SELECTED TEXT below:

Workers getting crashed and queue keeps on building

Issue Summary

Docker Error logs of workers:
[2021-04-27 05:48:44,075][PID:7][ERROR][MainProcess] Control command error: OperationalError(u"\nCannot route message for exchange ‘reply.celery.pidbox’: Table empty or key no longer exists.\nProbably the key (u’_kombu.binding.reply.celery.pidbox’) has been removed from the Redis database.\n",)
Traceback (most recent call last):
File “/usr/local/lib/python2.7/site-packages/celery/worker/pidbox.py”, line 46, in on_message
self.node.handle_message(body, message)
File “/usr/local/lib/python2.7/site-packages/kombu/pidbox.py”, line 145, in handle_message
return self.dispatch(**body)
File “/usr/local/lib/python2.7/site-packages/kombu/pidbox.py”, line 115, in dispatch
ticket=ticket)
File “/usr/local/lib/python2.7/site-packages/kombu/pidbox.py”, line 151, in reply
serializer=self.mailbox.serializer)
File “/usr/local/lib/python2.7/site-packages/kombu/pidbox.py”, line 285, in _publish_reply
**opts
File “/usr/local/lib/python2.7/site-packages/kombu/messaging.py”, line 181, in publish
exchange_name, declare,
File “/usr/local/lib/python2.7/site-packages/kombu/connection.py”, line 543, in _ensured
errback and errback(exc, 0)
File “/usr/local/lib/python2.7/contextlib.py”, line 35, in exit
self.gen.throw(type, value, traceback)
File “/usr/local/lib/python2.7/site-packages/kombu/connection.py”, line 436, in _reraise_as_library_errors
sys.exc_info()[2])
File “/usr/local/lib/python2.7/site-packages/kombu/connection.py”, line 431, in _reraise_as_library_errors
yield
File “/usr/local/lib/python2.7/site-packages/kombu/connection.py”, line 510, in _ensured
return fun(*args, **kwargs)

End of SELECTED TEXT.

EXERCISE INSTRUCTIONS: According to the error message in the thread on crashing workers, which key has probably been removed from the Redis database?

RECORDS SHOWN below:

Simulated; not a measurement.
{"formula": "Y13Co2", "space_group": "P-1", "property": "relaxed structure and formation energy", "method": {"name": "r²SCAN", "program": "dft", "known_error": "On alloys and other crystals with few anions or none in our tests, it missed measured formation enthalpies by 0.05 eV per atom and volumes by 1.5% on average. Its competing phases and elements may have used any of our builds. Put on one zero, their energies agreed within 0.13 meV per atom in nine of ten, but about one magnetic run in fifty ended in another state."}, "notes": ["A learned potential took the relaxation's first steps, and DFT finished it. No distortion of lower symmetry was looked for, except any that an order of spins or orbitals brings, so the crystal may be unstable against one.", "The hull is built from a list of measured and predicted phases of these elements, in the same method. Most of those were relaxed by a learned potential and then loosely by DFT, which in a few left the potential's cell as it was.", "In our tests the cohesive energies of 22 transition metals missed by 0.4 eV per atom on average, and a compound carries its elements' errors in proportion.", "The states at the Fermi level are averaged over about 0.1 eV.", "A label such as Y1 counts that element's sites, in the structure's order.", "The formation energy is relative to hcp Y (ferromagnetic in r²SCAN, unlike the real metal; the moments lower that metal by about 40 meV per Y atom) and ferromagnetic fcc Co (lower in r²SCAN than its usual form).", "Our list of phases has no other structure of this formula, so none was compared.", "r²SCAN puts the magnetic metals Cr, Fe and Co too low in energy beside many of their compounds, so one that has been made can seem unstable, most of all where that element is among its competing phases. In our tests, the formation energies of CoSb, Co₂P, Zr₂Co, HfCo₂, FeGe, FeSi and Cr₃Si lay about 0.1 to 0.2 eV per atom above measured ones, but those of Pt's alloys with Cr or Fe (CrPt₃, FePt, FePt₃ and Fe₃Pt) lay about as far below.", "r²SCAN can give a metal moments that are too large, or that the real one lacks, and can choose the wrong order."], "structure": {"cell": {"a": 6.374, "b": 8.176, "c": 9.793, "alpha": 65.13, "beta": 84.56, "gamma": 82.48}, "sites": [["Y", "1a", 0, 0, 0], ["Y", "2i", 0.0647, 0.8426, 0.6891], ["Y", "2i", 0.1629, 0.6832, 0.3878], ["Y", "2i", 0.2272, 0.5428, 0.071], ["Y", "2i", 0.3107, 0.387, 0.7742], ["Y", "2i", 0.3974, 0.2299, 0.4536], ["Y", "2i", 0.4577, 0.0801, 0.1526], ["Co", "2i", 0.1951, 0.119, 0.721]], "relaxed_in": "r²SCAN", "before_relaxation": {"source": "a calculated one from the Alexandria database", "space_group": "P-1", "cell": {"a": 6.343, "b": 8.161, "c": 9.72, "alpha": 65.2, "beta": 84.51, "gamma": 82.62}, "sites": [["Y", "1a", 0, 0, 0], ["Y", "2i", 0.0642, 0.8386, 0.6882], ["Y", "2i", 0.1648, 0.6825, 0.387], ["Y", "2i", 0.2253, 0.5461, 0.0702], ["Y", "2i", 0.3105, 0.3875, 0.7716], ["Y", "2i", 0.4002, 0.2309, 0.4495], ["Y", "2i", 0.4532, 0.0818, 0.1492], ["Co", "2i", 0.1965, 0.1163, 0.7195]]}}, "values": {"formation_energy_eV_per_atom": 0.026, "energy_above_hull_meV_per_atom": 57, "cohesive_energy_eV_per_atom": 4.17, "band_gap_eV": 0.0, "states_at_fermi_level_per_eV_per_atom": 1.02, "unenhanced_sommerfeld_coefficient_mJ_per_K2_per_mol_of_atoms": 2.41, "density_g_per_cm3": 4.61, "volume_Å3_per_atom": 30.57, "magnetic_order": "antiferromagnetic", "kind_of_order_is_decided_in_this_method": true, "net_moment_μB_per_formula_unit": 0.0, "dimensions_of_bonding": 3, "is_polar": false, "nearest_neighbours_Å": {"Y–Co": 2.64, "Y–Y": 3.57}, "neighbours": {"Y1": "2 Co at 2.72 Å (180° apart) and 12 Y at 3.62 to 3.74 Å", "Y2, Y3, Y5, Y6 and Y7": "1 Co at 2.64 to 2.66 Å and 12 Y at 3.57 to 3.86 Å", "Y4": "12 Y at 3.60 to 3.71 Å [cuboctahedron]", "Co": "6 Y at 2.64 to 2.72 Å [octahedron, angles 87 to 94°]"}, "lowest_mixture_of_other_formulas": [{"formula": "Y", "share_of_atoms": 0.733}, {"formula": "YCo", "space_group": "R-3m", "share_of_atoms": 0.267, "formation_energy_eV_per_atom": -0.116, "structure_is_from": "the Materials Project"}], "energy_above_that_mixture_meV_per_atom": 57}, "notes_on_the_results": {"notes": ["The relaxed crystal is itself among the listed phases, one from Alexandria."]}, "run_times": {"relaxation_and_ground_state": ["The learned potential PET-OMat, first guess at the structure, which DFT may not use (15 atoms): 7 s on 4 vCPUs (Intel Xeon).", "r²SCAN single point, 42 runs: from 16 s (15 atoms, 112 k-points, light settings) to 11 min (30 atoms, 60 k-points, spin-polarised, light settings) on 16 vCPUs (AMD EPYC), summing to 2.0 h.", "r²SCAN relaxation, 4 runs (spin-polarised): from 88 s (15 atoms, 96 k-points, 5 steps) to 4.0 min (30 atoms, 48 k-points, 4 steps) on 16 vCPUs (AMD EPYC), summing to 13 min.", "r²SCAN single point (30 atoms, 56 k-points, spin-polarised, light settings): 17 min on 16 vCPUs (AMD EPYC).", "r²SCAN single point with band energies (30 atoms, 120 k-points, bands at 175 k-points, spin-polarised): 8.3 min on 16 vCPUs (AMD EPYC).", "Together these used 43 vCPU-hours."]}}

End of RECORDS SHOWN.
RECORDS SHOWN below:

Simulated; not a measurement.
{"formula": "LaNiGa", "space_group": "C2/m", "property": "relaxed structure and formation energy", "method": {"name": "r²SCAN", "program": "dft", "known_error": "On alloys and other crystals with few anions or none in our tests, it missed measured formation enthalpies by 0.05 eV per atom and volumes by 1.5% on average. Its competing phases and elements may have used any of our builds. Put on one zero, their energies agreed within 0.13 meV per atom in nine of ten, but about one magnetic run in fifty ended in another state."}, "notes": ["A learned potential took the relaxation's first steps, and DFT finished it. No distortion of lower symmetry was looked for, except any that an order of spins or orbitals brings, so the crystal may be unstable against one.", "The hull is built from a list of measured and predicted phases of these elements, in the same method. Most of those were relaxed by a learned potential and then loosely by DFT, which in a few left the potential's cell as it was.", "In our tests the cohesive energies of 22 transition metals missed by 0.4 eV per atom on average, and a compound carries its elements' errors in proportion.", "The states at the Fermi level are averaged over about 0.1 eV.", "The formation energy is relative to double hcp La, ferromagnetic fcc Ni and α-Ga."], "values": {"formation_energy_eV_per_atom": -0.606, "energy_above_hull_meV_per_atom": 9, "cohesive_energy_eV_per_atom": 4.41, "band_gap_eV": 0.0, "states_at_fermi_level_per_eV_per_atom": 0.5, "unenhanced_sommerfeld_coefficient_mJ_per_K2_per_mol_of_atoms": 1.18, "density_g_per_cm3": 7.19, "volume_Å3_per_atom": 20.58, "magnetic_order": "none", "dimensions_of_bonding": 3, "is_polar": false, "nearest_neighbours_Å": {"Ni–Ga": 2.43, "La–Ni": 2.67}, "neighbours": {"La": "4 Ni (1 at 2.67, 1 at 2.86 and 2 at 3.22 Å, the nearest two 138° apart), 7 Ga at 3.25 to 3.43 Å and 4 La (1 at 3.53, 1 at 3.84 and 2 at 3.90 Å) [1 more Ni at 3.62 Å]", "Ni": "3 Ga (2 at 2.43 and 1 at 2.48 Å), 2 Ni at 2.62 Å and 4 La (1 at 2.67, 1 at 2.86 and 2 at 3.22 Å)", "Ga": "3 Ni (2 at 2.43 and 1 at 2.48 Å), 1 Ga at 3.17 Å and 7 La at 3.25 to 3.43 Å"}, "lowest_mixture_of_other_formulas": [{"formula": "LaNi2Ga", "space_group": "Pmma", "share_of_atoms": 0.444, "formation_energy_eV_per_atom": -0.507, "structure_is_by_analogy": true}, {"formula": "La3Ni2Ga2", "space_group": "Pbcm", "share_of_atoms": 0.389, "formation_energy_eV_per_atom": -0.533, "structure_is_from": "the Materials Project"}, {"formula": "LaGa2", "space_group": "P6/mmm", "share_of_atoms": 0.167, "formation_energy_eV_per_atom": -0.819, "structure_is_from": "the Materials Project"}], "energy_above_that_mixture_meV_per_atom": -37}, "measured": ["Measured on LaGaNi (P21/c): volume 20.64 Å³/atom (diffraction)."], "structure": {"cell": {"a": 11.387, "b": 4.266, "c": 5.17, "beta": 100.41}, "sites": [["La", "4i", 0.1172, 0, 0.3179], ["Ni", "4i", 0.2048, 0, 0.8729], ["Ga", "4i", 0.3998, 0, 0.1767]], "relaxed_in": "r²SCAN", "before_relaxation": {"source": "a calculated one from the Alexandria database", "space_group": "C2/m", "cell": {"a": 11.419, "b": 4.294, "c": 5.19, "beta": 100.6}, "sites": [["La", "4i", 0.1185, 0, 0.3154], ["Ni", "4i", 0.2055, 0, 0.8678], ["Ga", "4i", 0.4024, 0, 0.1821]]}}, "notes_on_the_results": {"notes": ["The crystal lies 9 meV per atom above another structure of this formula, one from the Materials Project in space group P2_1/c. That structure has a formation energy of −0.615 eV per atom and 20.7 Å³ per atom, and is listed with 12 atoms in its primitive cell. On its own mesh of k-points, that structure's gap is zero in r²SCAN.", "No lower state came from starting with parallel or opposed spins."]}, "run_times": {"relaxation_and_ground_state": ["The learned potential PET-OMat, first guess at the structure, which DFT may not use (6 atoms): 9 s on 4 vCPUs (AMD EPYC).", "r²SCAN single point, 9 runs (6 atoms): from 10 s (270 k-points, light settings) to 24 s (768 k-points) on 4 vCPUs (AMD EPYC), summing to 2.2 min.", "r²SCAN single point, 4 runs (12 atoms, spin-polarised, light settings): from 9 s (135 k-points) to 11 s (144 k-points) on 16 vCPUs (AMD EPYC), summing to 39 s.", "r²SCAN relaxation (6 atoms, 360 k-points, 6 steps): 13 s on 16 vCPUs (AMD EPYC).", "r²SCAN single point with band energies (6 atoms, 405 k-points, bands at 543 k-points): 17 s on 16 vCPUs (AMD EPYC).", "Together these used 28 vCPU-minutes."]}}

End of RECORDS SHOWN.

RESPONSE: _kombu.binding.reply.celery.pidbox